Today's Morning Prayer Gospel lesson is from the 12th chapter of John, and begins with a scene of Greeks coming to the disciples asking to see Jesus -- perhaps, one might assume, with the intent of wanting to become disciples themselves -- and Jesus responding to this news in a way indicating that this extension of the good news into Gentile territory signals the denouement of his story: "The hour has come for the Son of Man to be glorified..."
I will confess that I was intrigued enough by the day's text to take a side excursion over to Brian Stoffregen's Crossworks online ponderings on Scripture to see what he had to say.
Stoffregen's comments on the text as a message for a missional church are an "aha," especially coming out of last night's Evangelism Committee meeting.
I'm trying to apply his comments to our congregational situation. In our depressed rural area, the "Gentiles" in our midst are not pomo cosmopolitans in the mold of the Greeks in the Gospel story. They are largely, to use my pastor's pithy description, "People raised by wolves"; more akin to the ancient barbarians emerging from the European woods in furs and bear-grease pomade.
The community surrounding our church is a dichotomy of "good church people" -- German and Polish farmers who've been there for generations, aspiring to if not achieving what counts as a modest middle-class lifestyle in outstate Michigan -- and an underclass crippled by poverty, lack of education and rural isolation; in some cases by generational cognitive deficit. Their lives often lack even a marginal Christian context, and even a context of basic competency in life skills; their households and relationships are in constant chaos and want. Spousal abuse and child abuse and neglect are common consequences.
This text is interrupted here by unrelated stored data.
Machine-learning estimates for known or invented materials (not simulated directly)

Compound	Space group	Functional	Longitudinal sound velocity vL [km/s]
AlTaO4	P2/c	ML-r2SCAN+U	7.13
MgNiSi	Pnma	ML-r2SCAN	6.61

# Values estimated by a neural network for possibly hypothetical materials

KLi3ThO4 (P21/m) | ML-r2SCAN | κL (avg., isotopically pure, 300 K, r2SCAN-BTE): 2.7 W/(m K)
Mn3Co2Ru (I222), (011) face | ML-RPBE | sulfur adsorption energy calculated with the RPBE functional: -2.3 eV
Sc4AsTe3 (P-3m1) | ML-r2SCAN+rVV10 | plasma energy: 2.7 eV
C10H13ClN6O3 (P-1) | ML-r2SCAN and r2SCAN+rVV10 | static relative permittivity: 4.3
Cu2CoSiS4 (I-42m), T/K = 300 | ML-r2SCAN | isotopically pure lattice thermal conductivity: 9 W/(m K)
VH2 on a GaN (0001) substrate | ML-r2SCAN | energy per unit interface area: 0.7 J/m²
Zn3TeS2 (Fdd2), W on Te's site | ML-HSE06 (remark: further charges may be stable) | trap level Et − Ev (+/0): 0.9 eV
GeO2 (I-42d), gallium dopant on a germanium site (Ga_{Ge}) | ML-HSE06 (remark: further charges may be stable) | trap level Et − Ev (0/−): 1.6 eV
Y5Sb3 (P4/nmm), neutral Sb vacancy, Sb-rich | ML-r2SCAN | E_f: 4.0 eV
junction between PbGeO3 and AgTaO3, (001) orientation, at the in-plane lattice constant of SrTiO3 | an ML model of a dielectric-dependent hybrid + SOC (remark: this method failed a lab check) | electron barrier from PbGeO3 into AgTaO3: 2.1 eV
Li6VAs17O48 (C2/m), (010) face | ML-r2SCAN | surface energy σ: 0.9 J/m²
K2HfO2(NH2)2 (Fdd2) | ML-r2SCAN (remark: without LO-TO splitting) | highest phonon wavenumber at q = 0 (without LO–TO splitting): 3726 cm-1
ordered Hf1.2Zr1.8O (I-42m) | ML-r2SCAN | elastic shear modulus: 71 GPa
La4Al2Sb3P3Au6 (P3m1) | ML-r2SCAN | elastic shear modulus: 34 GPa
Sr2GeSe4 (Ama2), (010) surface | ML-r2SCAN | surface energy σ: 0.4 J/m²
amorphous Bi92Ge8 oxynitride with 13% N | ML-r2SCAN+rVV10 (remark: a learned potential made the glass) | modulus of elasticity: 44 GPa
amorphous Ga0.92Si0.08 alloy | ML-r2SCAN (remark: a learned potential made the glass; the modulus is about 15% above a fully relaxed glass's) | modulus of elasticity: 69 GPa
RbCdScSe3 (P21/m) | ML-HSE06 | predicted E_gap: 2.5 eV
lanthanum in cobalt at 800 K | ML-r2SCAN | Gibbs energy of GB segregation: -2.0 eV
amorphous Si85Ca15 oxynitride with 53% N | ML-r2SCAN+rVV10 (remark: a learned potential made the glass) | energy of formation: -2.0 eV per atom
amorphous As14Ge6Si80 | ML-r2SCAN+D3 (remark: a learned potential made the glass) | predicted band gap excluding tail states: 1.7 eV
Bi(0001) on MgGa2O4(001) (spinel structure) | ML-r2SCAN+rVV10 (remark: this method failed a lab check) | interface separation energy: 0.4 J/m²
CsKSnSe2O (C2/m) | ML-r2SCAN+rVV10 | effective mass of electrons: 0.4 mₑ
monoclinic ZnWO4 (010) on hexagonal InGaO3 (0001) | ML-r2SCAN+rVV10 with HSE06 band edges | hole barrier from ZnWO4 into InGaO3: -0.2 eV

Stoffregen notes our complacency, our desire to keep our churches as comfortable meeting places for "people like us," and challenges us to reach out to the people around us who seem to be nothing like us.
How do we do this in our congregation? How do we get beyond the idea of evangelism as merely attracting new residents looking for a local church home or the disaffected from other churches, and get real about extending the Gospel to our "Gentile" neighbors who don't fit our expectations of what new members should be like -- people we have a difficult time relating to in the community in general, let alone within the circle of our faith community?
I'm sending Stoffregen's comments to our other committee members.
3 comments:
As usual, well written. And those are good questions. Without answers in this brain. Yes, we too often don't evangelize, in any form, to the "unwashed." And I think God will comment on this when we see Him.
Do you know he's on Facebook? If you didn't know, in just ONE friend request, you too, can be friends with the infamous Brian Stoffregen.
Aha! I have already friended Brian!
I participated in a month-long online book discussion with him; I appreciated his presence in our group a lot.